■ Instructions to follow ■
Restate verbatim the span of lines below between the line with "the Cd site" and the line with "level 0.213 eV", including those two lines, and only that span.

■ Data provided ■
Calculated properties

Task: estimate the WC result for hexagonal GeO<sub>2</sub> ([1-100] axis strained by +1.5%, remaining dimensions unchanged).
Answer: mean electron effective mass 0.41 electron masses

Task: estimate the BLYP result for IrNi<sub>3</sub>GeSi<sub>3</sub> (space group Pm, no. 6).
Answer: density of states within about 0.2 eV of the Fermi level 0.313 states/eV per atom

Q: What does DFT-PBEsol give for GeSi<sub>2</sub>N<sub>4</sub> (space group R3m, no. 160) ((11-20) in-plane biaxial strain of +3.6%)?
A: The calculated band gap is 2.1 eV.

Task: estimate the SevenNet-0 (machine-learned potential) result for Pb<sub>2</sub>TiNbO<sub>6</sub> (space group P4/mmm, no. 123).
Answer: volume 13 Å³ per atom

Task: estimate the PBE+D3(BJ) result for LaAgSeTe (space group R3m, no. 160).
Answer: lattice constant a 4.574 Å, lattice constant c 18.22 Å, density 6.842 g/cm³ and mean distance to the nearest neighbour 2.883 Å

Task: estimate the MACE-MPA-0 (machine-learned potential) result for LaPd<sub>3</sub> (space group Pm-3m, no. 221) (using the ScPd<sub>3</sub> cell parameters).
Answer: lowest optical phonon at the zone centre (negative if imaginary) 117.0 cm⁻¹

Q: What does DFT-PBE give for InGa3Al2As6 (space group C2)?
A: The calculated smallest direct gap is 0.528 eV.

Q: What does PET-MAD-S 1.6 (machine-learned potential) give for ordered Ga<sub>0.5</sub>Al<sub>0.5</sub>As (space group Pmn2<sub>1</sub>, no. 31)?
A: The elastic Debye temperature is 348.0 K.

Task: estimate the DFT-PBE result for VWMoSi<sub>6</sub> (space group Fmm2, no. 42) ([100], [010] shear strain component = +4.5%).
Answer: calculated band gap 0.0 eV

Q: What does PBE+D3(BJ) give for CdI2-type MgBr<sub>2</sub> ((0001) in-plane biaxial strain of +1%)?
A: The static dielectric constant is 6.

Task: estimate the DFT-HSE06 result for W3VS5Se3 (space group P3m1).
Answer: net magnetic moment 0.1 μB per atom

Q: What does DFT-r2SCAN give for VTiSi (space group F-43m, no. 216)?
A: The net magnetic moment is 1.5 μB per atom.

Q: What does DFT-r2SCAN give for fluorite-type AuAl<sub>2</sub>?
A: The volume is 18 Å³ per atom.
Experiment gives it a volume of 18.00 Å³/atom (diffraction).

Q: What does DFT-r2SCAN give for ordered K<sub>0.5</sub>Na<sub>1.5</sub>Ga<sub>3</sub> (space group I4mm, no. 107) (4.5 GPa)?
A: The lattice constant a is 5.791 Å, the lattice constant c is 12.89 Å, the density is 4.044 g/cm³, the mean distance to the nearest neighbour is 2.661 Å, the shortest distance from Na to its first shell of neighbours is 2.850 Å and the longest distance from Na to its first shell of neighbours is 3.491 Å.

Q: What does rev-vdW-DF2 give for MoVP2I2 (space group P-6m2) (at 1.5 GPa) (remark: doubtful)?
A: The net magnetic moment is 0.3 μB per atom.

Task: estimate the vdW-DF-cx result for ordered Ga<sub>0.5</sub>Al<sub>0.5</sub>P (space group Cm, no. 8).
Answer: volume 21 Å³ per atom

Task: estimate the HSE06@PBE result for hafnium zirconium tin oxide (HfZrSnO6) (space group P3m1, no. 156) (at p = 5 GPa).
Answer: calculated smallest direct gap 4.790 eV

Q: What does LAK give for AgH<sub>4</sub>GaO<sub>4</sub> (space group P2/m, no. 10)?
A: The hole mass (harmonic mean over directions) is 2.622 m_e.

Q: What does PET-OMat-S (machine-learned potential) give for W3MoSe8 (space group Pm) (remark: doubtful: it includes the strain energy of another functional's geometry)?
A: The formation energy is -0.5 eV per atom.

Task: estimate the PET-OMat-S (machine-learned potential) result for AgNiAsI (space group R3m, no. 160).
Answer: shear modulus (Hill average) 13.28 GPa, Young's modulus (Hill average) 36.92 GPa, elastic constant C11 76.10 GPa, elastic constant C12 36.21 GPa, elastic constant C13 45.70 GPa and elastic constant C33 105.3 GPa

Q: What does rVV10 give for LiHg2 (space group P6/mmm)?
A: The volume is 23 Å³ per atom.

Q: What does DFT-PBE give for ordered IrAuGa<sub>1.5</sub>Al<sub>1.5</sub> (space group Pm, no. 6) (ε_[001] = +0.8%, uniaxial)?
A: The density of states within about 0.2 eV of the Fermi level is 0.210 states/eV per atom.

Task: estimate the PBE+D3(BJ) result for Zr<sub>3</sub>S<sub>2</sub>Se<sub>4</sub> (space group C2/m, no. 12).
Answer: density 5.106 g/cm³, mean distance to the nearest neighbour 2.611 Å, lattice constant a 6.412 Å, lattice constant b 11.10 Å, lattice constant c 5.971 Å and β of the conventional cell 90.50 °

Task: estimate the DFT-PBEsol result for an isolated sheet of WSTe (remark: doubtful).
Answer: ionization potential 4.4 eV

1. Ti3Ir2NiInAl2 [#38]: r²SCAN volume 15.3 Å³ per atom
2. ZrAuAg2 [I4/mmm]: HSE06 computed band gap 0.00 eV
3. MoVS2Se2 [#156], at 1 GPa: HSE12s computed band gap 0.00 eV
4. HfTiCSi [Pmn21]: PBEsol lattice constant a 3.042 Å, lattice constant b 6.955 Å, lattice constant c 5.100 Å, density 8.202 g/cm³, mean distance to the nearest neighbour 2.220 Å
5. intermetallic NbVAu2 [#123], +1.5% biaxial strain in the (110) plane: HSE03 density of states within about 0.2 eV of the Fermi level 0.747 states/eV per atom, mean Fermi velocity 3.807 10⁵ m/s, energy relative to the unstrained cell 2.276 meV/atom, mean in-plane stress, positive in tension 3.014 GPa
6. hexagonal lanthana, +2.4% shear strain between [0001] and [11-20]: r²SCAN lowest optical phonon at the zone centre (negative if imaginary) 101.1 cm⁻¹, mean lattice thermal conductivity at 300 K 3.818 W/(m K), lattice thermal conductivity across the c axis at 300 K 3.929 W/(m K), lattice thermal conductivity along the c axis at 300 K 3.595 W/(m K), mean lattice thermal conductivity at 300 K with a single isotope of each element 3.819 W/(m K)
7. Ge [P43212], -1.5% biaxial strain in the (001) plane: LDA volume 19.6 Å³ per atom [expt.: unstrained Ge (P43212): volume 20.45 Å³/atom (diffraction)]
8. MgCd3S2Te2 [#6]: PBEsol bulk modulus 47 GPa
9. MgGeO3 [P21/m]: SevenNet-0+D3(BJ) (machine-learned potential) formation energy -2.21 eV per atom [expt.: MgGeO3 (phase not stated): formation enthalpy -1208.3 kJ/mol, or -2.5046 eV/atom (298 K)]
10. Ga2NP [#156], +2.4% biaxial strain in the (10-10) plane, other dimensions held: OFR2 (remark: doubtful: the average over energy may be far from the value at the Fermi level itself, and can even change the other way) density of states within about 0.2 eV of the Fermi level 0.088 states/eV per atom
11. Bi2STeBr2 [#156]: DD-RSH-CAM computed smallest direct gap 1.878 eV
12. indium gallium phosphide InGa2P3 [#119], at 4 GPa: PET-MAD-S 1.6 (machine-learned potential) volume 20.9 Å³ per atom
13. intermetallic YPd2Al [#166]: r²SCAN density of states within about 0.2 eV of the Fermi level 0.502 states/eV per atom, mean Fermi velocity 6.428 10⁵ m/s, Drude plasma energy (mean over directions) 6.288 eV, Drude plasma energy (in the basal plane) 6.965 eV, Drude plasma energy (along c) 4.645 eV, resistivity times mean free path, ρλ (mean over directions) 9.817 10⁻¹⁶ Ω m²
14. intermetallic La2YGa [#123], on the lattice of La2YSn: HSE06 mean Fermi velocity 3.448 10⁵ m/s
15. HfV3S3Se5 [#156], on the lattice of HfSn3S3Se5: rVV10 lowest optical phonon at the zone centre (negative if imaginary) -148.3 cm⁻¹
16. TiNbAl2 [Pmn21]: PET-OMAD-S (machine-learned potential) bulk modulus 125 GPa
17. scandium tin nitride Sc6Sn2N [#164]: MACE-MPA-0 (machine-learned potential) (remark: without LO-TO splitting) highest zone-center phonon frequency 440 cm⁻¹
18. LaGeS [#129]: rev-vdW-DF2 computed band gap 0.00 eV
19. intermetallic NbMo2 [#123]: MS2 (remark: doubtful) density of states within about 0.2 eV of the Fermi level 0.499 states/eV per atom
20. Cs5AgO2Te [#123]: r2SCAN+D4 mean electronic relative permittivity 3.472, long-wavelength refractive index (mean over directions) 1.863
21. intermetallic MgPd2Ga [#194]: MACE-MPA-0 (machine-learned potential) (remark: without LO-TO splitting) highest zone-center phonon frequency 224 cm⁻¹
22. intermetallic HfCu4Zn [#216]: revTPSS volume 13.1 Å³ per atom
23. Cd4ZnSe2Te3 [#44]: r²SCAN formation energy -0.63 eV per atom
24. ordered MgTe0.5S0.5 [#6]: PET-OMat-S (machine-learned potential) volume 28.2 Å³ per atom
25. ordered BeS0.5Se0.5 [#115]: HSE06 computed smallest direct gap 3.628 eV
26. MgScNO [P4/mmm], -2.4% uniaxial strain along [001]: r²SCAN volume 10.5 Å³ per atom
27. ScAsSe [I4/mmm]: PBEsol bulk modulus 92 GPa
28. Hf3Zr2S6Se4 [#156], at 1 GPa: HSE06+D3(BJ) volume 21.8 Å³ per atom
29. yttrium platinum arsenide YPt5As [#123]: LDA (remark: doubtful: it includes the strain energy of another functional's geometry) formation energy -0.68 eV per atom
30. intermetallic ScCo2Sn [#225]: r2SCAN+rVV10 volume 14.6 Å³ per atom [expt.: volume 14.81 Å³/atom (diffraction)]
31. PbSiO4 [#113]: GW (G0W0 from HSE06) computed band gap 1.78 eV
32. LaLu3N2Se2F2 [#8], -1% biaxial strain in the (010) plane: DD-r2SCANH+SOC computed band gap 3.10 eV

{"formula": "RhNaK2H6", "sg": "P-3m1", "xc": "DFT (r2SCAN)", "ε∞ (isotropic average)": 2.674, "static refractive index n(0) averaged over directions": 1.635, "Δn (ne − no)": -0.029}
{"formula": "Cs2TaOBr3Cl2", "sg": "Fmm2", "xc": "DFT (r2SCAN)", "ε∞ (isotropic average)": 2.906, "static refractive index n(0) averaged over directions": 1.705}
{"formula": "monoclinic Ga2S3", "sg": "Cc", "case": "under 8 GPa", "experimental value": "Ga2S3 (γ, F-43m) at ambient pressure: electronic permittivity 5.8 (298 K, infrared reflectivity)", "xc": "AK13", "ε∞ (isotropic average)": 5.323, "static refractive index n(0) averaged over directions": 2.307}
{"formula": "YLaRbKTe2S2", "sg": "P2/m", "xc": "EV93", "ε∞ (isotropic average)": 5.043, "static refractive index n(0) averaged over directions": 2.246}
{"formula": "BiTlMgCl6", "sg": "P312", "case": "(11-20)-plane biaxial strain: +2.4%", "xc": "N12", "ε∞ (isotropic average)": 3.212, "static refractive index n(0) averaged over directions": 1.792}
{"formula": "ordered Na1.5Li0.5BF5", "sg": "C2/m", "xc": "r2SCAN+D3(BJ)", "ε∞ (isotropic average)": 1.720, "static refractive index n(0) averaged over directions": 1.312}
{"formula": "wurtzite ZnTe", "case": "(10-10)-plane biaxial strain: +1.2%", "experimental value": "unstrained ZnTe (cubic, F-43m): electronic permittivity 7.3 (300 K); unstrained ZnTe (zincblende, F-43m): refractive index 2.8 (at 1030 nm)", "xc": "DFT (PBEsol)", "remark": "doubtful", "ε∞ (isotropic average)": 8.820, "static refractive index n(0) averaged over directions": 2.970}
{"formula": "Sc3KCs2Te6", "sg": "C2/m", "xc": "DFT (PBEsol)", "remark": "doubtful", "ε∞ (isotropic average)": 8.496, "static refractive index n(0) averaged over directions": 2.915}
{"formula": "Al4Si4AsP3", "sg": "Cm", "xc": "DFT (PBEsol)", "remark": "doubtful", "ε∞ (isotropic average)": 10.43, "static refractive index n(0) averaged over directions": 3.229}
{"formula": "ordered Sc0.25In0.5Ga0.25N", "sg": "C2/m", "xc": "r2SCAN+D3(BJ)", "ε∞ (isotropic average)": 8.619, "static refractive index n(0) averaged over directions": 2.936}
{"formula": "ordered Mg0.2Zn0.8Se0.6Te0.4", "sg": "Cm", "case": "+2% (001) biaxial strain, out-of-plane dimension fixed", "xc": "DFT (PBEsol)", "remark": "doubtful", "ε∞ (isotropic average)": 7.571, "static refractive index n(0) averaged over directions": 2.752}
{"formula": "Bi2LuNaO6", "sg": "R3", "xc": "AK13", "remark": "doubtful", "ε∞ (isotropic average)": 5.673, "static refractive index n(0) averaged over directions": 2.382}
{"formula": "YNaAs2O7", "sg": "C2", "case": "-1% [100] uniaxial strain", "xc": "r2SCAN+D3(BJ)-ATM", "ε∞ (isotropic average)": 2.901, "static refractive index n(0) averaged over directions": 1.703}
{"formula": "SrCdSn2O6", "sg": "R3", "xc": "DFT (r2SCAN)", "ε∞ (isotropic average)": 3.967, "static refractive index n(0) averaged over directions": 1.992, "Δn (ne − no)": -0.055}
{"formula": "ordered AlP0.8Sb0.2", "sg": "I-4", "xc": "DFT (PBEsol)", "ε∞ (isotropic average)": 9.274, "static refractive index n(0) averaged over directions": 3.045}
{"formula": "AuGeAs", "sg": "R3m", "xc": "DFT (LDA)", "remark": "doubtful", "ε∞ (isotropic average)": 14.10, "static refractive index n(0) averaged over directions": 3.755}
{"formula": "InTl2RbBr4", "sg": "P2/m", "xc": "DFT (r2SCAN)", "ε∞ (isotropic average)": 4.087, "static refractive index n(0) averaged over directions": 2.022}
{"formula": "ZnAu2Cl4", "sg": "I-42m", "xc": "DFT (LDA)", "remark": "doubtful", "ε∞ (isotropic average)": 4.971, "static refractive index n(0) averaged over directions": 2.230}
{"formula": "AlGe3C3N", "sg": "Pm", "xc": "AK13", "ε∞ (isotropic average)": 6.465, "static refractive index n(0) averaged over directions": 2.543}
{"formula": "MgSnBr6", "sg": "R-3", "case": "+3% biaxial strain in the (0001) plane", "xc": "EV93", "ε∞ (isotropic average)": 4.327, "static refractive index n(0) averaged over directions": 2.080}
{"formula": "TiIn2CaO6", "sg": "R3", "case": "under 3 GPa", "xc": "r2SCAN+D3(BJ)", "ε∞ (isotropic average)": 4.528, "static refractive index n(0) averaged over directions": 2.128, "Δn (ne − no)": -0.081}
{"formula": "InTlSr2Cl2Br4", "sg": "Pm", "xc": "DFT (PBEsol)", "ε∞ (isotropic average)": 3.832, "static refractive index n(0) averaged over directions": 1.958}
{"formula": "Cu6AsN", "sg": "Fm-3m", "xc": "AM05", "remark": "doubtful", "ε∞ (isotropic average)": 10.10, "static refractive index n(0) averaged over directions": 3.179}
{"formula": "ordered Ba0.5Sr0.5Ag2S2", "sg": "C2/m", "xc": "DFT (PBEsol)", "remark": "doubtful", "ε∞ (isotropic average)": 7.897, "static refractive index n(0) averaged over directions": 2.810}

First-principles data

Crystal  Space group  System  Theory  Remark  Result
orthorhombic ordered Si0.5Sn0.5  Pmma, #51  Sb on the Si site (Sb_Si), 6.25% Sb-doped  r2SCAN  -  calculated energy gap between occupied and unoccupied states 0.000 eV
ZnSnN2  R3m  Ag substituting for Zn, 1 in 7  LDA  doubtful: the moment doesn't fit the electron count, so bands are partly filled on this k-mesh  calculated energy gap between occupied and unoccupied states 0.000 eV
orthorhombic Ga3AlAs2Sb2  Pmm2, #25  neutral Ga vacancy (V_Ga) (site 2 of 3), periodic cell with 32 atoms  PBE  -  calculated energy gap between occupied and unoccupied states 0.000 eV
trigonal CdZn5STe5  P3m1, #156  In on the Cd site (In_Cd), substituted fraction x = 1/4  HSE06  -  calculated energy gap between occupied and unoccupied states 0.000 eV
monoclinic gallium aluminum antimonide (GaAl2Sb3)  Cm, #8  Si on the Sb site (Si_Sb) (next to 2 Al and 2 Ga), substituted fraction x = 1/15  PBEsol  -  calculated energy gap between occupied and unoccupied states 0.000 eV
In4Sb3P  P-43m  Sn substituting for In, 1 in 16  PBE  -  calculated energy gap between occupied and unoccupied states 0.000 eV
WMo3Se2Te6  Pmm2  neutral Te interstitial, 24-atom cell  rev-vdW-DF2  -  calculated energy gap between occupied and unoccupied states 0.152 eV; calculated largest energy gap near the Fermi level 0.213 eV
trigonal In4Te2SeS  P3m1, #156  -  HSE06@PBE  doubtful: the step to a band edge, which was taken from another method's bands, may not hold here  calculated energy gap between occupied and unoccupied states 0.000 eV
Mo2S2SeTe  P3m1  Bi substituting for Te, 1 in 4  PBE+D3(BJ)  -  calculated energy gap between occupied and unoccupied states 0.000 eV
monoclinic Cd3Hg3Se2STe3  Cm, #8  neutral Te on the Hg site (Te_Hg) (site 2 of 2), periodic cell with 36 atoms  r2SCAN  -  calculated energy gap between occupied and unoccupied states 0.137 eV
SnSi2  P-3m1  As substituting for Si (next to 1 Si and 3 Sn), 1 in 16  PBE  -  calculated energy gap between occupied and unoccupied states 0.000 eV
monoclinic ordered Ge0.2Si0.8  Cm, #8  neutral Si vacancy (V_Si) (site 7 of 8), periodic cell with 30 atoms  MS2  doubtful: the moment doesn't fit the electron count, so bands are partly filled on this k-mesh  calculated energy gap between occupied and unoccupied states 0.000 eV
ZrC  R3m  neutral Zr interstitial, 28-atom cell  LDA  -  calculated energy gap between occupied and unoccupied states 0.000 eV
monoclinic GaAl5N3P3  Cm, #8  -  LDA  -  calculated energy gap between occupied and unoccupied states 0.147 eV
monoclinic tin silicide (SnSi5)  C2/m, #12  Ge on the Sn site (Ge_Sn), substituted fraction x = 1/6  LDA  -  calculated energy gap between occupied and unoccupied states 0.129 eV
NiPS3  C2/m  neutral S vacancy (site 2 of 2), 30-atom cell  r2SCAN+rVV10  -  calculated energy gap between occupied and unoccupied states 0.694 eV
In3GaTe2Se2  P3m1  Sb substituting for Te (site 1 of 2), 1 in 8  rev-vdW-DF2  -  calculated energy gap between occupied and unoccupied states 0.000 eV
triclinic PbTiO3 (lead titanium oxide)  P-1, #2  Sb on the Pb site (Sb_Pb), substituted fraction x = 1/8  PBE0  -  calculated energy gap between occupied and unoccupied states 0.000 eV
YVO4  I41/amd  neutral V vacancy, 36-atom cell  PBEsol  -  calculated energy gap between occupied and unoccupied states 0.745 eV
Al2AsSb  P3m1  neutral As interstitial, 48-atom cell  LDA  -  calculated energy gap between occupied and unoccupied states 0.000 eV
W9Ga2Si16  P1  close pair  LDA  -  calculated energy gap between occupied and unoccupied states 0.000 eV
In2SbBi  R3m  under +0.8% of biaxial strain in the (0001) plane ({111} on the underlying cubic axes)  PBE  -  calculated energy gap between occupied and unoccupied states 0.000 eV
trigonal GeBi2Sb2Te7  P3m1, #156  Sn on the Bi site (Sn_Bi) (site 1 of 2), substituted fraction x = 1/6  LDA  -  calculated energy gap between occupied and unoccupied states 0.000 eV
trigonal Hf3S4Se2  P-3m1, #164  neutral Se on the S site (Se_S) (site 1 of 2), periodic cell with 36 atoms  PBE  -  calculated energy gap between occupied and unoccupied states 0.145 eV
SrPb2Ti3O9  P4mm  V substituting for Ti (site 1 of 3), 16.7% V  HSE06  -  calculated energy gap between occupied and unoccupied states 1.522 eV; net spin magnetization integrated over the cell 1 Bohr magnetons; largest atomic spin magnetic moment 0.974 Bohr magnetons
rhombohedral ordered In0.5Ga0.5As  R3m, #160  neutral As on the In site (As_In) (site 2 of 2), periodic cell with 32 atoms  PW91  -  calculated energy gap between occupied and unoccupied states 0.000 eV
orthorhombic InAlPSb  Pmm2, #25  neutral In on the Al site (In_Al), periodic cell with 32 atoms  LDA  -  calculated energy gap between occupied and unoccupied states 0.174 eV
TaSe2  -  Bi substituting for Se in a sheet, 1 in 24  r2SCAN  -  calculated energy gap between occupied and unoccupied states 0.000 eV
orthorhombic ordered AlP0.75As0.25  Amm2, #38  neutral Al on the As site (Al_As), periodic cell with 32 atoms  PBE  doubtful: the moment doesn't fit the electron count, so bands are partly filled on this k-mesh  calculated energy gap between occupied and unoccupied states 0.000 eV
wurtzite InP  P63mc  neutral P interstitial, 36-atom cell  LDA  doubtful: the moment doesn't fit the electron count, so bands are partly filled on this k-mesh  calculated energy gap between occupied and unoccupied states 0.000 eV
trigonal gallium indium phosphide (Ga2InP3)  P3m1, #156  Ti on the Ga site (Ti_Ga) (site 1 of 2), substituted fraction x = 1/8  PBEsol  -  calculated energy gap between occupied and unoccupied states 0.000 eV
orthorhombic TlAlPAs  Pmm2, #25  -  PBE  -  calculated energy gap between occupied and unoccupied states 0.181 eV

■ Output of the exercise ■
trigonal CdZn5STe5  P3m1, #156  In on the Cd site (In_Cd), substituted fraction x = 1/4  HSE06  -  calculated energy gap between occupied and unoccupied states 0.000 eV
monoclinic gallium aluminum antimonide (GaAl2Sb3)  Cm, #8  Si on the Sb site (Si_Sb) (next to 2 Al and 2 Ga), substituted fraction x = 1/15  PBEsol  -  calculated energy gap between occupied and unoccupied states 0.000 eV
In4Sb3P  P-43m  Sn substituting for In, 1 in 16  PBE  -  calculated energy gap between occupied and unoccupied states 0.000 eV
WMo3Se2Te6  Pmm2  neutral Te interstitial, 24-atom cell  rev-vdW-DF2  -  calculated energy gap between occupied and unoccupied states 0.152 eV; calculated largest energy gap near the Fermi level 0.213 eV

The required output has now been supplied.